#### Source extract ####

But after further contemplation, hearing this unfounded critique ultimately led me to a much deeper and meaningful appreciation for our respected Chazal and for the נס of Chanukah which we celebrate.
We find in Parshat Beha’alotcha, in reference to the lighting of the Menorah in the Mikdash: “Hashem spoke to Moshe, saying, ‘Speak to Aharon and say to him: When you kindle the lamps, towards the face of the Menorah shall the seven lamps cast light’” (Bamidbar 8:1-2). The task of lighting the Menorah in the Mikdash was entrusted to Aharon HaKohen.
The preceding parsha, Parshat Naso, featured the inaugural offerings of the נשיאים, where each tribe was represented. The juxtaposition of these parshiot raises a question: The portion featuring the Menorah and its directives appeared earlier in the Torah, prior to the parsha of the Nesiim. Thus we would have expected the chapter on preparations for the Menorah to occur earlier as well. Why is it here instead?
The Be’er Basadeh (a commentary on Rashi) tells us that the placement of these parshiot one after the other shows that there must be a direct connection between the lighting of the Menorah and the offerings of the Nesiim. Therefore, Rashi quotes the Midrash Tanchuma: Why was the passage dealing with the Menorah placed next to the passage of the Nesiim? Because Aharon saw the inauguration, and he felt badly, for neither he nor his tribe was represented among them. G-d, seeing Aharon’s sadness tries to comfort him:
“I swear by your life, your portion is greater than theirs, for you kindle and prepare the lamps.”

####

According to the source extract on the Menorah, who was entrusted with the task of lighting it in the Mikdash?

#### Records shown ####

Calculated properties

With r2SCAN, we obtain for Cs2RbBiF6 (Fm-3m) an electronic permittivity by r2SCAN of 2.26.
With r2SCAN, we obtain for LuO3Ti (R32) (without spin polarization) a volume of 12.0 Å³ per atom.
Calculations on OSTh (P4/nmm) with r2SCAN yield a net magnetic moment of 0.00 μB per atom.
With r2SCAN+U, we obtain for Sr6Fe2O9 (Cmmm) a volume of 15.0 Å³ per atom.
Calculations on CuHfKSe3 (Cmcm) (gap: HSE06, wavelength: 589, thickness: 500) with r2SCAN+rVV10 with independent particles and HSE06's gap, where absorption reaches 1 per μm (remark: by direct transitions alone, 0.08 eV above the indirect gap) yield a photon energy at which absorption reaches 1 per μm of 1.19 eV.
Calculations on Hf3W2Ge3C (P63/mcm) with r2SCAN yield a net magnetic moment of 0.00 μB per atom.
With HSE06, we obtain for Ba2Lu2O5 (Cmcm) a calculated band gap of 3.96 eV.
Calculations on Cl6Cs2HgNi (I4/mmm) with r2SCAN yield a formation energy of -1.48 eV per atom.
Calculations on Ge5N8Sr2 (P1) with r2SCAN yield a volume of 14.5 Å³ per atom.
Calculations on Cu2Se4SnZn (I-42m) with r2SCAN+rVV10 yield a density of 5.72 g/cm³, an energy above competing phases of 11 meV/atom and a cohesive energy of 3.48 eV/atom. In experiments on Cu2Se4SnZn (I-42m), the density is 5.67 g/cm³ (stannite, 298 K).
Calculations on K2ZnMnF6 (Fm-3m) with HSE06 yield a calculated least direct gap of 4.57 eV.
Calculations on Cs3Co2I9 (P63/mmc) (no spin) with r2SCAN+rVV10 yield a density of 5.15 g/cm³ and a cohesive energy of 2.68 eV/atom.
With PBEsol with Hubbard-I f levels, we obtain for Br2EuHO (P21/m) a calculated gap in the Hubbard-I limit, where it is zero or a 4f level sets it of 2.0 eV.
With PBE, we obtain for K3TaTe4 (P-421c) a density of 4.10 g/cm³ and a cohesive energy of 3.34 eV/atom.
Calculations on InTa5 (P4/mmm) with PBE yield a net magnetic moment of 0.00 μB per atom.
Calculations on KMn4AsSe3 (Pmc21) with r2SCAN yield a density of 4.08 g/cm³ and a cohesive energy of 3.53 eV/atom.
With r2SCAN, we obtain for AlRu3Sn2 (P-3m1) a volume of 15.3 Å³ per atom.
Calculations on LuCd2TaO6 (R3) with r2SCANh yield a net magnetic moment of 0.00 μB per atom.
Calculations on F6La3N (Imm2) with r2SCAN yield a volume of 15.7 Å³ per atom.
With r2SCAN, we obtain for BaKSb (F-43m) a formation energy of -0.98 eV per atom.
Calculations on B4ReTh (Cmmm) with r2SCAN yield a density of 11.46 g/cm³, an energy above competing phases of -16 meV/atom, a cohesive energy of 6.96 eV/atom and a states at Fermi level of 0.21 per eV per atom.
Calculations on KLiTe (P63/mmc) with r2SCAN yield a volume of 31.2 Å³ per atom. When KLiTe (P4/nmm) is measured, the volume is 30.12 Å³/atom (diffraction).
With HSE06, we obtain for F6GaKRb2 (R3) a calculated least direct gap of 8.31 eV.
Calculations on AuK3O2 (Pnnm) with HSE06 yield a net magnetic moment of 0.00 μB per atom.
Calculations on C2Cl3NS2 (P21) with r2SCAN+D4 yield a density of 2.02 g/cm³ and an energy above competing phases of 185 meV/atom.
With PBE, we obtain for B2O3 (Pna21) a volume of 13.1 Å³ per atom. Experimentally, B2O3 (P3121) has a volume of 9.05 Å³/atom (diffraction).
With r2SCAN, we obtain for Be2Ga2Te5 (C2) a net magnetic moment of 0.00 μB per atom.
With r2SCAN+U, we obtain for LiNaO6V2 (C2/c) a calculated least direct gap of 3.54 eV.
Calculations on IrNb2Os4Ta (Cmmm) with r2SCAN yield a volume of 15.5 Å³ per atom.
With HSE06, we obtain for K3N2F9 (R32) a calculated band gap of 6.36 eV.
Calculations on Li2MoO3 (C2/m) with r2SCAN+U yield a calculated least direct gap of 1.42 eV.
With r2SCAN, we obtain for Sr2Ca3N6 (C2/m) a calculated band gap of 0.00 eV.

####

Task response —
Aharon HaKohen